Daniel Chafe, of Middle Walk, also ‘bombarded’ her with ‘unpleasant messages and phone calls’ between September 20 and 24, 2022.

Tensions came to a head when she stopped their three boys going to his flat because he was taking cannabis, which he says was ‘legally prescribed’.

The 40-year-old showed up at the Chinese takeaway where she worked, and police were called when he tried to force his way past her boss into the kitchen.

He also tried to contact her 90 times, including at least 40 text messages, over the four days.

In a victim personal statement, she said the ordeal left her 'scared to leave her home' and has made her depression worse, as the incident forced her to reflect on the years she’d 'suffered' with him. 

She is full of regrets, she added, and wished she could change the past.

Chafe initially denied the offence, but changed his plea to guilty on July 10, 2023, the day his trial was due to begin.

He was sentenced on August 7 to a £200 fine, and ordered to pay £400 costs and £114 victim surcharge, deducted from his benefits at £5 per week.

Chafe lodged an appeal against both his conviction and his sentence, which was heard by a judge and two magistrates at Chester Crown Court on Friday, February 16.
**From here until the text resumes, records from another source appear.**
Simulation summary

Compound  Space group  System  Functional  Remark  Result  observed
copper  -  (110) surface slab, ~9 Å thick, outermost Cu replaced by Au  optB88-vdW  doubtful  density of states within about 0.2 eV of the Fermi level 0.282 states/eV per atom  -
IrCoCdSi  P4mm  -  PET-OMat-S (machine-learned potential)  -  volume 14.0 Å³/atom  -
LaCoSi  P4/nmm  (100) surface, 8.1 Å film  PBE  -  net moment 0.00 μB/atom  -
MgZn2O3  P3m1  substitutional lithium on the magnesium site (LiMg) (site 1 of 2), 1 out of 6  MACE-MPA-0+D3(BJ) (machine-learned potential)  -  substitution energy 2.34 eV  -
tetragonal SiS2  I-42d  (110) surface, 11.4 Å film  PBE  -  surface energy 0.56 J/m2  -
boron antimonide  F-43m  neutral copper at an interstitial site (Cu_i), B-rich environment, 32 atoms per supercell  SevenNet-l3i5 (machine-learned potential)  -  defect formation energy 1.02 eV  -
lead(II) selenide  -  (110) surface slab, film thickness ~9 Å  LDA  -  calculated smallest direct gap 0.972 eV  -
CuInPI(11-20)  R3m  18.6-Å-thick slab  LDA  -  surface energy 0.53 J/m2  -
ZrTaB4  P6/mmm  substitutional hafnium on the zirconium site (HfZr), 1 out of 4  MACE-MPA-0 (machine-learned potential)  -  substitution energy -0.07 eV  -
NbTa(100)  Cmmm  4.9-Å-thick slab  PET-OMAD-S (machine-learned potential)  -  surface energy 2.50 J/m2  -
CdCuS2(11-20)  P3m1  5.7-Å-thick slab  PBEsol  -  surface energy 0.46 J/m2  -
dicopper antimonide  -  (001) surface slab, ~12 Å thick, outermost Sb replaced by As  PBEsol  -  density of states within about 0.2 eV of the Fermi level 0.449 states/eV per atom  -
alpha-cristobalite silicon dioxide  P41212  neutral hydrogen at an interstitial site (H_i), 24-atom supercell  PBE  doubtful  largest spin moment on one atom 0.380 μB  -
potassium trifluorochromate(II)  C2/m  -  LDA  -  net moment 0.80 μB/atom  -
ZnSnAsSb  R3m  neutral arsenic vacancy (VAs), 28-atom supercell  PBE  -  density of states within about 0.4 eV of the Fermi level 0.142 states/eV per atom  -
GaAlO3  R-3  (10-11) surface, 4.0 Å film  PBEsol  -  surface energy 1.28 J/m2  -
TiMoN2  P3m1  -  PBE  doubtful: the average over energy may be far from the value at the Fermi level itself, and can even change the other way  density of states within about 0.4 eV of the Fermi level 0.490 states/eV per atom  -
antifluorite dilithium selenide(111)  Fm-3m  10.3-Å-thick slab  PBEsol+D3(BJ)  -  surface energy 0.69 J/m2  -
Ti3CrN4  Pm-3m  substitutional chlorine on the nitrogen site (ClN) (next to 6 Ti), 25% Cl-doped  r2SCAN  -  density of states within about 0.4 eV of the Fermi level 0.458 states/eV per atom; spin polarisation near the Fermi level 14.64 %; net spin moment of the cell 3.615 μB; largest spin moment on one atom 3.227 μB  -
Ta2NbCo9  P-3m1  -  PET-OMat-S (machine-learned potential)  -  volume 12.0 Å³/atom  -
MoP2  C2/m  -  PET-OMAD-S (machine-learned potential)  -  energy of formation -0.64 eV/atom  -
TiCu  P-6m2  neutral Cu vacancy, 36-atom cell, Cu-rich  PET-OMat-S (machine-learned potential)  -  defect formation energy 1.20 eV  -
Sr2ZrTiO6  I4/m  -  r2SCAN  -  energy of mixing from SrTiO3 and SrZrO3 in the I4/mcm structure 8.193 meV/atom  -
Li2ZnGe(110)  F-43m  4.3-Å-thick slab  LDA  -  work function 3.16 eV  -
MgZnSe2  P63mc  (10-10) surface, 7.2 Å film  PBE  -  ionization energy 5.93 eV  -
zincblende gallium(III) nitride  F-43m  -  WC  -  calculated smallest direct gap 1.592 eV  band gap = 3.3 eV (zincblende, 0 K, direct)
NbWS4  P-6m2  substitutional tantalum on the niobium site (TaNb), 1 out of 4  optB88-vdW  -  density of states within about 0.4 eV of the Fermi level 0.355 states/eV per atom  -
GeSe2  P-3m1  sheet, 2 layers  PBE+D3(BJ)  -  mean distance to the nearest neighbour 2.572 Å; height between the outermost atoms 8.992 Å; mean spacing of the layers 5.951 Å  -
Pt8Si3Ge  I4/mmm  -  PBEsol  -  volume 15.6 Å³/atom  -
NaAgGeS3  P21  -  MACE-MPA-0 (machine-learned potential)  -  volume 24.6 Å³/atom  -
Sn2PtS4Se2  P3m1  substitutional bismuth on the selenium site (BiSe) (next to 3 Pt), 1 out of 8  LDA  doubtful  net spin moment of the cell 0.000 μB; largest spin moment on one atom 0.000 μB  -
zirconium oxide  Pca21  -  r2SCAN  -  energy of formation -3.79 eV/atom  ZrO2 (baddeleyite, P21/c): formation enthalpy = -1100.6 kJ/mol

The judge, recorder Eric Lamb, was confused why Chafe was appealing a conviction he’d pleaded guilty to.

Chafe, representing himself, said: “I kind of felt like I had to. I feel it was under duress. I just want to get my side of the story across.”

Recorder Lamb said there was no legal grounds before the court suggesting Chafe could ‘vacate his plea’, but he could challenge his sentence, if he wanted to.

Chafe said he did, on the basis 40 rehabilitation activity days was ‘too long’.

The judge asked Chafe whether he'd been represented by a solicitor at the lower court, to which he answered 'yes'. 

He then also asked whether Chafe felt the rehabilitation requirement was there for his benefit, to which he said ‘no’.

After a short adjournment, the court rejected Chafe’s appeal.

Recorder Lamb said: "You bombarded your former partner with unpleasant messages and phone calls.

“We find there would have been grounds for a prison sentence here, but the lower court obviously took the view rehabilitation was the foremost concern in this case.

“We find the decision of the lower court was properly tailored to the defendant’s needs and requirements.”

Prosecuting, John Oates asked the bench for £200 towards the CPS’s appeal costs, which Recorder Lamb rejected.

“Mr Chafe already faces substantial financial costs from the lower court,” he added.